“The main idea for the Tribù dell’Arte show is the creation of an accumulation of material goods that will be used for the next summer residency (or residencies). This idea will follow the model already used for the “Oreste at the Venice Biennale” project in 1999. In that occasion all the participants to the almost one hundred events that took place within the Oreste space in the Italian pavilion, could take advantage not only of shared knowledge and information, but also of the logistic support offered by several different sponsors (furniture companies as well as wine producers or coffee makers etc.).
The new Oreste provisions “storage” will be located in one of the spaces within the Galleria Comunale d’Arte Moderna in Rome, and will be the temporary “terminal” where all the materials got from companies, shops, privates etc. will be collected. It can be food, and technical equipments, and different services etc.
In order to have a better understanding of the actual future utilisation of such collected goods, some videos shot in Montescaglioso during Oreste 3, in the summer 2000, will be played from several different monitors.
Oreste is a place, not a person. In this place, that is continuously changing, people meet, eat, sleep, and talk, trying to create the best conditions for exchanging ideas and new projects to work together on. The different Oreste’s projects, since the very beginning, have been fed by the free and passionate contribution of their participants, as well as by the support of small companies and local institutions.
In order to continue to live – though accepting changes and transformations – Oreste needs to be a place where energies and personal contributions are put together; a place where things are added to other things, to fulfil and increase a common good and common purposes.”

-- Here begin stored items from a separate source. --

Task: estimate the r2SCAN meta-GGA result for SrAuSi3 (I4mm).
Answer: mean density of states in a window of roughly ±0.2 eV centred on E_F 0.228 states/eV per atom

Q: What does r2SCAN meta-GGA give for a neutral Sn vacancy in a sheet of ZrSn2S6 (27-atom cell) (remark: doubtful)?
A: The electron affinity is 5.27 eV.

Task: estimate the PET-OMat-S+D3(BJ) (machine-learned potential) result for InGaAl4As4Sb2 (Cm, no. 8).
Answer: polycrystalline longitudinal sound velocity 4.819 km/s, transverse acoustic velocity v_T in polycrystalline form 2.679 km/s and θ_D from the mean sound velocity 301.6 K

Q: What does DFT-LDA give for a slab cut parallel to the (110) plane of V2CB (parent-cubic {100} orientation, with a thickness of about 8 Å)?
A: The mean density of states in a window of roughly ±0.2 eV centred on E_F is 0.437 states/eV per atom.

Task: estimate the SCAN result for the (101) face of Li2PdH4 (I4/mmm, no. 139) (7.4 Å slab).
Answer: electron affinity 3.45 eV

Q: What does PBE+D3 give for the (10-10) face of hexagonal cadmium telluride (12.1 Å slab)?
A: The valence band maximum below the vacuum level is 5.32 eV.
Experiment gives CdTe (phase not stated) an ionisation energy of 5.78 eV (p-type, quoted as hole affinity).

Q: What does RPBE give for the (110) face of magnesium tungstate (I41/amd, no. 141) (9.5 Å slab) (remark: doubtful: it includes the strain energy of another functional's geometry)?
A: The E_surf is 0.32 J/m².

Q: What does DFT-LDA give for a sheet of VSnS2Se2 (Pm) (2 layers) (remark: doubtful)?
A: The work function is 5.78 eV.

Task: estimate the DFT (PBE) result for Pd replacing Pt (next to 5 In and 3 Mg) in MgPt2In3 (R3m, no. 160) (1 out of 8).
Answer: mean density of states in a window of roughly ±0.4 eV centred on E_F 0.380 states/eV per atom

Q: What does DFT (PBEsol) give for Bi substituting for Sn in SnSiO4 (Cmmm) (1 in 4) (remark: doubtful)?
A: The total magnetization of the cell is 0.250 μ_B and the maximum spin magnetic moment on a single atom is 0.057 μ_B.

Q: What does PBE+D3(BJ) give for Bi2InSbTe6 (Cm, no. 8)?
A: The V/N is 32.3 Å³/atom.

Q: What does DFT (PBE) give for the (010) surface of TaNbGa6 (C2/m) (3.8 Å film)?
A: The work function is 4.23 eV.

Q: What does DFT (PBEsol) give for a (001) film of Mn2Fe3 (about 13 Å thick ({310} on the underlying cubic axes), with Ti for the outermost Mn) (remark: doubtful)?
A: The avg. NN distance r_NN is 2.394 Å, the distance between the outermost atomic planes is 12.39 Å and the first-neighbor distance from a substitutional site to the film's host atoms is 2.423 Å.

Task: estimate the DFT (PBE) result for the neutral H interstitial in CZTS (I-4, no. 82) (supercell of 32 atoms).
Answer: max. displacement of host atoms 0.672 Å

Q: What does SevenNet-0+D3(BJ) (machine-learned potential) give for Cs3BrI2 (P4/mmm, no. 123)?
A: The V/N is 44.9 Å³/atom.

Q: What does SevenNet-0 (machine-learned potential) give for the (100) face of yttrium niobate (P21, no. 4) (15.3 Å slab)?
A: The E_surf is 0.85 J/m².

Q: What does DFT (PBE) give for a neutral C-on-Si antisite in 2H-SiC (P63mc) (under -0.75% of biaxial strain in the (0001) plane, 36-atom cell, C-rich) (remark: doubtful: it includes the strain energy of another functional's geometry)?
A: The E_form is 2.69 eV.

Q: What does DFT (PBE) give for InGaAsSb (R3m, no. 160)?
A: The mean density of states in a window of roughly ±0.4 eV centred on E_F is 0.080 states/eV per atom.

Q: What does DFT (PBE) give for C replacing N in Cu4SnN4 (P-43m, no. 215) (x_C = 25%)?
A: The length of lattice vector a is 4.816 Å, the ⟨d⟩ from the doped site to its 5 NNs is 2.062 Å and the relative change in mean atomic volume is 0.453 %.

Task: estimate the MACE-MPA-0 (machine-learned potential) result for Ni2GaBi (Pmn21, no. 31).
Answer: V/N 16.2 Å³/atom

Task: estimate the DFT (PBE) result for As replacing Si in B20 rhodium silicide (1 out of 16) (remark: doubtful).
Answer: substitution energy 1.42 eV

Task: estimate the DFT-LDA result for a two-dimensional (2D) nanosheet of NiSO (R3m, no. 160) (layer number N = 1).
Answer: cleavage energy E_cl 0.56 J/m²

Q: What does LDA+U give for ScAlTaVO8 (I-4, no. 82)?
A: The V/N is 9.6 Å³/atom.

Q: What does PW91 give for the (001) face of alpha-tungsten disilicide (15.7 Å slab) (remark: doubtful: it includes the strain energy of another functional's geometry)?
A: The E_surf is 2.42 J/m².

Press release, Progretto Oreste, Spring 2001
The Gallery of Modern Art in Rome was conceived as a “civic collection”, a “citizens’ collection” intended for all citizens of Rome. Since 1925, the goal of the gallery was to document Rome’s artistic environment in all its aspects. As a matter of fact, alongside the works by renowned artists, there are works by secondary figures, equally significant for the history of culture in Rome, and works by famous authors, who found themselves occasionally attracted by the international character of the city in modern times.